[104] The familiar parallelogram of forces, of which earlier writers had had indistinct ideas, was clearly stated and proved in the introduction to the Principia, and was, by a curious coincidence, published also in the same year by Varignon and Lami.
[105] It is between 13 and 14 billion billion pounds. See chapter X. [§ 219].
[106] As far as I know Newton gives no short statement of the law in a perfectly complete and general form; separate parts of it are given in different passages of the Principia.
[107] It is commonly stated that Newton’s value of the motion of the moon’s apses was only about half the true value. In a scholium of the Principia to prop. 35 of the third book, given in the first edition but afterwards omitted, he estimated the annual motion at 40°, the observed value being about 41°. In one of his unpublished papers, contained in the Portsmouth collection, he arrived at 39° by a process which he evidently regarded as not altogether satisfactory.
[108] Throughout the Coppernican controversy up to Newton’s time it had been generally assumed, both by Coppernicans and by their opponents, that there was some meaning in speaking of a body simply as being “at rest” or “in motion,” without any reference to any other body.

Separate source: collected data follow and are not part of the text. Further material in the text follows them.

Task: estimate the ML-r²SCAN+rVV10 result for Al4SiAg3As2Se13 [R-3m].
Answer: formation energy with spin-orbit coupling -0.49 eV/atom

Task: estimate the ML-DFT (r2SCAN) result for MgPt12In3 [C2/m].
Answer: formation energy with spin-orbit coupling -0.43 eV/atom

Task: estimate the ML-DFT (r2SCAN) result for tetragonal In2Sn19Te16N3 [I422].
Answer: formation energy with spin-orbit coupling -0.16 eV/atom

Q: What does ML-DFT (r2SCAN) give for orthorhombic TaMnFeAs4 [Pnma]?
A: The formation energy with spin-orbit coupling is -0.27 eV/atom.

Q: What does ML-DFT (r2SCAN) give for orthorhombic Ti3RhZn2 [Pnna]?
A: The formation energy with spin-orbit coupling is -0.41 eV/atom.

Q: What does ML-DFT (r2SCAN) give for hexagonal LaTiGa [P6_3mc]?
A: The formation energy with spin-orbit coupling is -0.39 eV/atom.

Task: estimate the ML-r²SCAN+rVV10 result for monoclinic MgAgAsSe3 [P2_1/m].
Answer: formation energy with spin-orbit coupling -0.47 eV/atom

Task: estimate the ML-r²SCAN+rVV10 result for cubic NaPr3Te4 [Pm-3m].
Answer: formation energy with spin-orbit coupling -1.66 eV/atom

Task: estimate the ML-r²SCAN+rVV10 result for cubic Na6SrI8 [Fm-3m].
Answer: formation energy with spin-orbit coupling -1.58 eV/atom

Task: estimate the ML-DFT (r2SCAN) result for orthorhombic ZrAu5 [Cmmm].
Answer: formation energy with spin-orbit coupling -0.34 eV/atom

Q: What does ML-DFT (r2SCAN) give for orthorhombic NaPu4O12 [Immm]?
A: The formation energy with spin-orbit coupling is -2.71 eV/atom.

Task: estimate the ML-r²SCAN+rVV10 result for monoclinic MgTiTe4 [P2/m].
Answer: formation energy with spin-orbit coupling -0.68 eV/atom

Learned estimates of DFT results for real and hypothetical materials (not first-principles results)

| Crystal | Symmetry | Case | Functional | Remark | Energy of formation of the defect with the Fermi energy at the gap centre, in the growth limit that favours it [eV] |
|---|---|---|---|---|---|
| BeGaAsTe | R3m | interstitial C | an ML model of the study of a defect (r2SCAN, against HSE06's band edges) | further charges may be stable | 4.15 |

CaVPO6 [P-31c] was studied in ML-DFT-r2SCAN, where its effective mass of a hole (m*_h) equals 4 m0.
Within ML-r2SCAN+U, NiZrSnO6 [P-1] is found to have an effective mass of a hole (m*_h) of 3.0 m0.
SnYO2I [Cmcm] was studied in ML-DFT-r2SCAN, where its effective mass of a hole (m*_h) equals 1.1 m0.
Within ML-DFT-r2SCAN, BaSr3Si4O12 [Imma] is found to have an effective mass of a hole (m*_h) of 4 m0.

ML-r²SCAN gives Y3RhAu2Zn3 in P-62m a shear elastic modulus of 27.5 GPa.

ML-PBEsol+U predicts that Be10Si3O16 in Pmn21 has a total (electronic + ionic) dielectric constant of 6.53.

ML-r²SCAN+rVV10 predicts that a film of rhombohedral RbDyS2(10-14) on orthorhombic Bi2TeO6(010) (remark: this method failed a lab check) has a work of separation of 1.17 J/m².

ML-r²SCAN+rVV10 predicts that non-crystalline Si-Mg-H (22 at.% Mg and 21 at.% H, balance Si, mass density 2.321 g cm⁻³) (remark: a learned potential made the glass) has a Young modulus of 89 GPa.

ML-r²SCAN+rVV10 gives the (0 0 1) facet of Sr2Mg4CuBi3As2 in P21/m a work function Φ of 3.89 eV.

ML-r²SCAN+rVV10 with HSE06 band edges predicts that LaInO3(001) with a Rh(001) overlayer has a ΦBn of 1.77 eV.

ML-r²SCAN+rVV10 predicts that Sb and Pt on each other's sites in Fe2SbPt2 in P63/mmc (charge: 0) has a site-exchange energy for two neighboring atoms of 1.66 eV.

ML-r²SCAN predicts that LiCaAg2SnBi in P-4m2 has an estimated electronic band gap of 0.00 eV.

ML-r²SCAN gives an AlSi/ZrO2 gate stack, interfacial oxygen 2 nm⁻² (remark: a learned potential made the glass) an unrelaxed work of separation of 3.11 J/m².

an ML model of a learned potential gives non-crystalline SiCaON (25.7 at.% Si, 15.7 at.% Ca, 41.6 at.% O and 17 at.% N) a mass per unit volume of 2.97 g/cm³.

ML-r²SCAN+rVV10 with HSE06 band edges predicts that F-43m ZnSe(110) on P63/mmc MgMoN2(10-12) has a hole barrier from ZnSe into MgMoN2 of -1.34 eV.

ML-HSE06 gives Ba8AgP5 in P2221 an electronic part of the relative permittivity (εel) of 9.1.

ML-r²SCAN predicts that Zr3Lu2Sn4 in C2/m has an estimated electronic band gap of 0.00 eV.

ML-r²SCAN gives amorphous Ga24Te33Se43 (remark: a learned potential made the glass) a zero-frequency dielectric constant of 19.2.

ML-r²SCAN predicts that NaTl3W2O8 in Pbcn has a mh* of 2.03 m_e.

ML-r²SCAN on a learned potential's paths predicts that migration of the Si vacancy in Li5Si2B12 in P21/m (path: the easiest) has an activation barrier for hopping of 1.58 eV.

As12 Ca4 Pa3 Sc3 Sr2 (P4/nmm) was studied in ML-r²SCAN+rVV10 shifted to the HSE06 gap, where its predicted offset of the absorption onset above the band gap equals 0.285 eV.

Estimates, from a fitted model

Among its properties, Lu6Ge4S17 has an ML-estimated ε_0 of 11.
Among its properties, Cu0.96Fe0.04O has an ML-estimated ε_0 of 12.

## Ba4Ti3Al2SnB6O24 (P63/m)
ML-r2SCAN+rVV10 results
zero-point vibrational energy: 91 meV atom⁻¹

## Ti3AsS (#63)
ML-r²SCAN results
density of states at the Fermi energy: 0.682 per eV per atom

## beta-NaHSO4
ML-r²SCAN results
κ_min: 1.06 W m⁻¹ K⁻¹

## Sr2In4AlSi3 (#115)
ML-r²SCAN results
volume-normalised absorption cross-section of a small spherical particle in water over 700–1350 nm: 4.72 μm²/μm³

## Ti3Ga2Cu (#65)
ML-r²SCAN results
single-crystal elastic constant C13: 99 GPa

## KCe3Cd4ICl3 (P3m1)
ML-r2SCAN+D4 results
Js: 0.034 T

## Pd2Si(0001)/NiAl(110) interface
ML-r2SCAN+rVV10 results
remark: this method failed a lab check
equilibrium wetting angle θeq: 64 °

## PdGa2Al2 (C2/c)
ML-r²SCAN results
volume-normalised absorption cross-section of a small spherical particle in water over 400–700 nm: 9.1 μm²/μm³

## Zn3Ga2Al3 (#63)
ML-r²SCAN results
hyperbolic bandwidth: 0.000 eV

## LiMgPO4 (#14)
ML-r²SCAN results
double refraction: 0.015

## C18H16N2O4 (P63/mmc)
ML-r2SCAN+rVV10 results
energy spacing of the two uppermost valence bands: 0.003 eV

## La2UO6 (#121)
ML-r²SCAN results
ΣI_IR: 9905 km/mol

## amorphous Ti37Ge34Ga22Si7 oxide
ML-r2SCAN with HSE06's shift results
remark: a learned potential made the glass; this method failed a lab check
refractive index at a wavelength of 633 nm: 1.931

## Mg2InPdO6 (#146)
ML-r2SCAN+U results
zero-point vibrational energy: 68.6 meV atom⁻¹

## V6MoI3O21 (R3)
ML-r²SCAN results
predicted volumetric deformation potential of the energy gap: 0.41 eV

## La2Al3In (Fmmm)
ML-r²SCAN results
Fermi-level density of states g(EF) in the presence of SOC: 0.493 per eV per atom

Estimates from a network trained on simulations for materials that may not exist (not calculations).

Calculations on triclinic GaRhF6 in P-1, triclinic with ML-r2SCAN+U and HSE06 yield a total (electronic + ionic) dielectric constant of 5.37.
With ML-r2SCAN and r2SCAN+rVV10, we obtain for triclinic Mg2HgCaSe4 in P-1, triclinic a total (electronic + ionic) dielectric constant of 12.0.
Calculations on stillwellite-type barium borophosphate with ML-DFT (r2SCAN) yield a total (electronic + ionic) dielectric constant of 8.0.
Calculations on monoclinic VSe5 in C2, monoclinic with ML-r2SCAN and r2SCAN+rVV10 yield a total (electronic + ionic) dielectric constant of 11.2.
Learned estimates of DFT results for materials that may not exist:

At the ML-r²SCAN level, TiSi39C40 (space group Cm) shows a m_h* of 0.95 m0.
At the ML-r2SCAN+rVV10 level, InSnS3 (space group P-31m, #162) shows a m_h* of 1.02 m0.
At the ML-r2SCAN+rVV10 level, Rb4La3BiS8 (space group R-3m) shows a m_h* of 1.65 m0.
According to ML-r²SCAN, Cs2LaEuP9O26 (space group I-4) has a m_h* of 48 m0.
At the ML-r²SCAN level, CuCo4InSe8 (space group F-43m) shows a m_h* of 2.99 m0.
According to ML-r2SCAN+U, Mn3Mo(PO4)6 (space group R3, #146) has a m_h* of 13.8 m0.
At the ML-r2SCAN+U level, Ba2YPuO6 (space group I4/m, #87) shows a m_h* of 7.7 m0.
At the ML-r2SCAN+U level, Pb4Co7(PO4)6 (space group Cm) shows a m_h* of 10.8 m0.
At the ML-r2SCAN+rVV10 level, Sr6Ca2MgTe9 (space group P-3m1, #164) shows a m_h* of 0.70 m0.
According to ML-r²SCAN, Sr6Ca2Gd3Bi5O24 (space group C2/m) has a m_h* of 2.12 m0.
According to ML-r²SCAN, MgB2O2(OH)4 (space group C2/c, #15) has a m_h* of 6.3 m0.
At the ML-r2SCAN+U level, La6Nd4Ge2Te3O25 (space group Cmcm, #63) shows a m_h* of 4.1 m0.
According to ML-r2SCAN+rVV10, Ba16OTe15 (space group R3m, #160) has a m_h* of 1.27 m0.
At the ML-r2SCAN+U level, Na2Li3Fe5O10 (space group R-3m) shows a m_h* of 2.55 m0.
According to ML-r2SCAN+U, Mn5Zn6Hg9S10F30 (space group P-3m1, #164) has a m_h* of 5.9 m0.
According to ML-r2SCAN+U, K6Ba6SiPb6O17 (space group P2_1/m, #11) has a m_h* of 2.37 m0.
According to ML-r²SCAN, NaLaCu2F8 (space group I422, #97) has a m_h* of 28.2 m0.
According to ML-r²SCAN, Ca2(SiN2)Br2 (space group C2/m, #12) has a m_h* of 1.91 m0.
According to ML-r2SCAN+rVV10, LiTl2RhBr6 (space group P-3m1, #164) has a m_h* of 2.14 m0.
According to ML-r2SCAN+rVV10, Rb2CeAc2S6 (space group Cm, #8) has a m_h* of 2.66 m0.
According to ML-r2SCAN+rVV10, C13H10ClFO3S2 (space group P-1) has a m_h* of 8.3 m0.
According to ML-r²SCAN, Cs2LiAlF6 (space group R-3m, #166) has a m_h* of 12.6 m0.
According to ML-r2SCAN+rVV10, C8H10I2N6Zn (space group P-1) has a m_h* of 5.9 m0.
At the ML-r²SCAN level, TiAs2O7 (space group Pa-3) shows a m_h* of 8.0 m0.
At the ML-r²SCAN level, Rb2MgNiF6 (space group Fm-3m) shows a m_h* of 15.1 m0.
According to ML-r2SCAN+rVV10, K4Li7AgP4Se16 (space group P-42_1c, #114) has a m_h* of 1.91 m0.
According to ML-r²SCAN, SrHo2Al2O7 (space group I4/mmm) has a m_h* of 1.48 m0.
According to ML-r2SCAN+rVV10, BiBrCl4 (space group C2/c, #15) has a m_h* of 4.7 m0.
According to ML-r²SCAN, Pb2NbO2(SeO3)2Cl (space group P2_1, #4) has a m_h* of 4.1 m0.
According to ML-r²SCAN, SrGe2O4 (space group P2_1/c, #14) has a m_h* of 4.0 m0.
At the ML-r²SCAN level, RbLiTi3O7 (space group Fmmm, #69) shows a m_h* of 3.9 m0.
At the ML-r2SCAN+rVV10 level, Cs3Na2Sr3Y3Al3Se16 (space group Cm, #8) shows a m_h* of 2.58 m0.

But all that we can really observe is the motion of one body relative to one or more others. Astronomical observation tells us, for example, of a certain motion relative to one another of the earth and sun; and this motion was expressed in two quite different ways by Ptolemy and by Coppernicus. From a modern standpoint the question ultimately involved was whether the motions of the various bodies of the solar system relatively to the earth or relatively to the sun were the simpler to express. If it is found convenient to express them—as Coppernicus and Galilei did—in relation to the sun, some simplicity of statement is gained by speaking of the sun as “fixed” and omitting the qualification “relative to the sun” in speaking of any other body. The same motions might have been expressed relatively to any other body chosen at will: e.g. to one of the hands of a watch carried by a man walking up and down on the deck of a ship on a rough sea; in this case it is clear that the motions of the other bodies of the solar system relative to this body would be excessively complicated; and it would therefore be highly inconvenient though still possible to treat this particular body as “fixed.”

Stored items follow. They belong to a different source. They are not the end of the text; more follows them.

| formula | symmetry | functional | bare plasma frequency ω_pl [eV] |
|---|---|---|---|
| ZnRu2Zr3 | P4/mmm | ML-r2SCAN | 2.99 |
| Zr3HfSi2C2 | P3m1 | ML-r2SCAN | 4.44 |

crystal & space group & system & functional & ionization energy [eV] \\
\hline
(001) tetragonal Ag1 Al3 Sb2 Te2 surface & #115 & from the bulk band edges & ML-HSE06 hybrid DFT & 5.04 \\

Estimates, from a fitted model

For each compound: ML-estimated thermal conductivity [W/(cm K)]; ML-estimated Hill shear modulus [gigapascals]; ML-estimated highest zone-center phonon frequency [cm⁻¹]
CsLi5O3 = 0.027, 28.2, 602
K5GeP3 = 0.012, 10.2, 368
cubic KCoSb (F-43m) = 0.046, 13.6, 262
Ga5Lu3O12 = 0.074, 90, 774
La0.96Sn0.04Se = 0.15, 30.4, 183
Ba2GaScS5 = 0.011, 27.9, 430
Ba2MgAs2 = 0.010, 20.9, 250
NbAg3S3.8Se0.2 = 0.0079, 12.1, 424
Ga2GeO5 = 0.063, 66, 957
InAs0.56P0.44 = 0.16, 31.4, 316
Cs2Cd3B6C3O19 = 0.019, 29.0, 1752
SrCdSn = 0.017, 27.1, 158
MnAgF3 = 0.017, 23.3, 431
TlSb0.5Bi0.5Te2 = 0.0080, 19.4, 114
magnesium germanium phosphide = 0.21, 32.9, 404
Na3ScSe3 = 0.017, 16.5, 270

Predictions of a model fitted to DFT for real and hypothetical materials (not simulated directly).

- Ca3 O6 W1 (space group Cc): ML-r²SCAN predicted bandgap volume deformation potential α_V -1.47 eV
- O8 Sr1 Ti4 (space group C2/m): ML-r²SCAN+U predicted bandgap volume deformation potential α_V 2.11 eV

Values estimated by a neural network for materials that may not exist (not first-principles results).

## MgSe (No. 186), vacant selenium site
ML-DD-RSH-CAM results
remark: further charges may be stable
(−/0) defect level above the top of the valence band: 4.45 eV

## Fm-3m TiN(100) on P21212 As2SO6(001)
ML-r2SCAN+rVV10 with HSE06 band edges results
remark: this method failed a lab check
n-SBH: 1.61 eV

## ordered GaAg3Sn0.75Ge0.25O5 (No. 13)
ML-r2SCAN+rVV10 results
K_0: 144 GPa

## interface between SrGe and Cd2SeTe (110)
ML-r2SCAN results
interface energy per unit area: -1.14 J m-2

## a-B–Al–Si–O–N (30.2 at.% B, 11.4 at.% Al, 2.2 at.% Si, 34.8 at.% O and 21.3 at.% N)
ML-r2SCAN with HSE06's shift results
remark: a learned potential made the glass; this method failed a lab check
estimated Tauc optical gap: 5.19 eV

## Mn2O6W(100) surface (No. 136), from the bulk band edges
ML-r2SCAN+U results
IP: 7.07 eV

## AgMg (110) on top of ZrO2 (001) (tetragonal zirconia structure)
ML-r2SCAN+rVV10 results
remark: this method failed a lab check
W_sep: 1.14 J m-2

## AlAu3Mg2 (No. 65)
ML-r2SCAN results
estimated VBM–CBM gap: 0.00 eV

## film of AgAlTe2 (101) on Hf2Te (001)
ML-r2SCAN+rVV10 results
remark: this method failed a lab check
W_sep: 0.82 J m-2

## Rh (001) on top of TiSi-ended Ti5Si3 (10−11) (Mn5Si3 structure)
ML-r2SCAN+rVV10 results
remark: this method failed a lab check
W_sep: 5.32 J m-2

## AlCu2Ta(001) surface (No. 59)
an ML model of the study of adsorption in HSE06 (starting from r2SCAN's structures) results
oxygen adsorption energy calculated with the HSE06 hybrid functional: -1.19 eV

## AgAs2GaK2 (No. 72), evaluated at temperature T = 300 K
ML-r2SCAN+rVV10 results
isotope-pure lattice thermal conductivity (LTC): 1.13 W/(m K)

A new aspect of the problem presents itself, however, when an attempt—like Newton’s—is made to explain the motions of bodies of the solar system as the result of forces exerted on one another by those bodies. If, for example, we look at Newton’s First Law of Motion (chapter VI., [§ 130]), we see that it has no meaning, unless we know what are the body or bodies relative to which the motion is being expressed; a body at rest relatively to the earth is moving relatively to the sun or to the fixed stars, and the applicability of the First Law to it depends therefore on whether we are dealing with its motion relatively to the earth or not. For most terrestrial motions it is sufficient to regard the Laws of Motion as referring to motion relative to the earth; or, in other words, we may for this purpose treat the earth as “fixed.” But if we examine certain terrestrial motions more exactly, we find that the Laws of Motion thus interpreted are not quite true; but that we get a more accurate explanation of the observed phenomena if we regard the Laws of Motion as referring to motion relative to the centre of the sun and to lines drawn from it to the stars; or, in other words, we treat the centre of the sun as a “fixed” point and these lines as “fixed” directions. But again when we are dealing with the solar system generally this interpretation is slightly inaccurate, and we have to treat the centre of gravity of the solar system instead of the sun as “fixed.”

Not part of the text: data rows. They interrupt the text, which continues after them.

ML-DFT-r2SCAN gives cubic B1 Ba1 O2 Si1 [P2₁3, No. 198] a static permittivity of 10.9. ML-r2SCAN+rVV10 and HSE06 gives monoclinic Cl4 O2 Pu1 Rb2 [C2/m, No. 12] a static permittivity of 5.50. ML-r2SCAN+U+rVV10 and HSE06 gives WO(AsO4) [P4/n] a static permittivity of 10.8. ML-r2SCAN+U and HSE06 predicts that orthorhombic Fe2 Mg1 O12 Sc3 Sn2 [Cmcm, No. 63] has a static permittivity of 19.4. ML-r2SCAN and r2SCAN+rVV10 predicts that tetragonal Cu1 Ga2 Ni1 Se4 [I-4, No. 82] has a static permittivity of 12.5. ML-DFT-r2SCAN gives tetragonal As1 F1 Mg1 Sr1 [P4/nmm, No. 129] a static permittivity of 13.1. ML-r2SCAN+U and HSE06 predicts that orthorhombic Cr1 H1 O4 Ti1 [Pmc2₁, No. 26] has a static permittivity of 19.4. ML-r2SCAN and r2SCAN+rVV10 gives ZrSnO3 [R-3] a static permittivity of 14.7. ML-r2SCAN+U and HSE06 gives trigonal Ca3 Mn2 O9 Ti1 [P-3m1, No. 164] a static permittivity of 60.1. ML-r2SCANh gives trigonal Al1 Fe2 O6 P3 Zn2 [P321, No. 150] a static permittivity of 10.7. ML-r2SCAN and r2SCAN+rVV10 predicts that orthorhombic B3 F43 Ge9 Sn7 [Pmna, No. 53] has a static permittivity of 12.4. ML-r2SCAN+U and HSE06 gives orthorhombic Ni3 O16 W4 Zn1 [Cmcm, No. 63] a static permittivity of 9.6. ML-r2SCANh predicts that orthorhombic In3 Mn1 S7 Sc3 [Cmcm, No. 63] has a static permittivity of 48.7. ML-r2SCAN and r2SCAN+rVV10 gives monoclinic C₆H₁₆F₂N₂O₃ [P2₁, No. 4] a static permittivity of 3.94. ML-DFT-r2SCAN predicts that monoclinic Ca1 K2 O2 [P2₁/c, No. 14] has a static permittivity of 8.5. ML-r2SCAN and r2SCAN+rVV10 gives monoclinic La1 Rb1 S4 Sn1 [P2₁, No. 4] a static permittivity of 10.1. ML-HSEsol gives monoclinic Br3 P1 Zn3 [Pm, No. 6] a static permittivity of 7.8. ML-r2SCAN+rVV10 and HSE06 predicts that rhombohedral Cs1 Gd1 S2 [R-3m, No. 166] has a static permittivity of 11.9. ML-r2SCAN and r2SCAN+rVV10 predicts that Al2GeTe [I-42d] has a static permittivity of 12.3. ML-DFT (LDA) predicts that tetragonal Nb1 O15 P3 V2 [P4/nmm, No. 129] has a static permittivity of 12.9. ML-DFT-r2SCAN predicts that tetragonal H6 K2 N4 Na1 Sm1 [P4₂/m, No. 84] has a static permittivity of 10.7. ML-DFT-r2SCAN gives cubic Ba2 Ho3 O18 Sr4 Ta3 [Fm-3m, No. 225] a static permittivity of 38.1. ML-r2SCANh predicts that tetragonal Ho1 O12 Y7 [I-4, No. 82] has a static permittivity of 12.7. ML-r2SCAN and r2SCAN+rVV10 gives monoclinic As2 S1 Se6 Si2 [C2/c, No. 15] a static permittivity of 8.1.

According to ML-r2SCAN, tetragonal Ba4Zn4N (I4/mmm, No. 139) has a lowest plasmon of 8.6 eV.
According to ML-r2SCAN, hexagonal LaY3Hf5In3 (P63/mcm, No. 193) has a unscreened plasma energy of free electrons of 2.40 eV.
According to ML-r2SCAN, cubic PtNi7 (Fm-3m, No. 225) has a transverse sound speed of 2.99 km/s.
According to ML-r²SCAN+rVV10, AgBi5Se8 (F-43m) has a vibrational free energy (1000 K) of -554 meV/atom.
According to ML-r²SCAN shifted to the HSE06 gap, trigonal CaZnMo2O8 (P-3m1, No. 164) has a refractive index at long wavelengths of 1.90.
At the ML-r2SCAN level, monoclinic ZnBe7O8 (C2, No. 5) shows an electron mass (along c) of 0.51 m_e.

From this point of view we may say that Newton’s object in the Principia was to shew that it was possible to choose a certain point (the centre of gravity of the solar system) and certain directions (lines joining this point to the fixed stars), as a base of reference, such that all motions being treated as relative to this base, the Laws of Motion and the law of gravitation afford a consistent explanation of the observed motions of the bodies of the solar system.
[109] He estimated the annual precession due to the sun to be about 9″, and that due to the moon to be about four and a half times as great, so that the total amount due to the two bodies came out about 50″, which agrees within a fraction of a second with the amount shewn by observation; but we know now that the moon’s share is not much more than twice that of the sun.
[110] He once told Halley in despair that the lunar theory “made his head ache and kept him awake so often that he would think of it no more.”
[111] December 31st, 1719, according to the unreformed calendar (O.S.) then in use in England.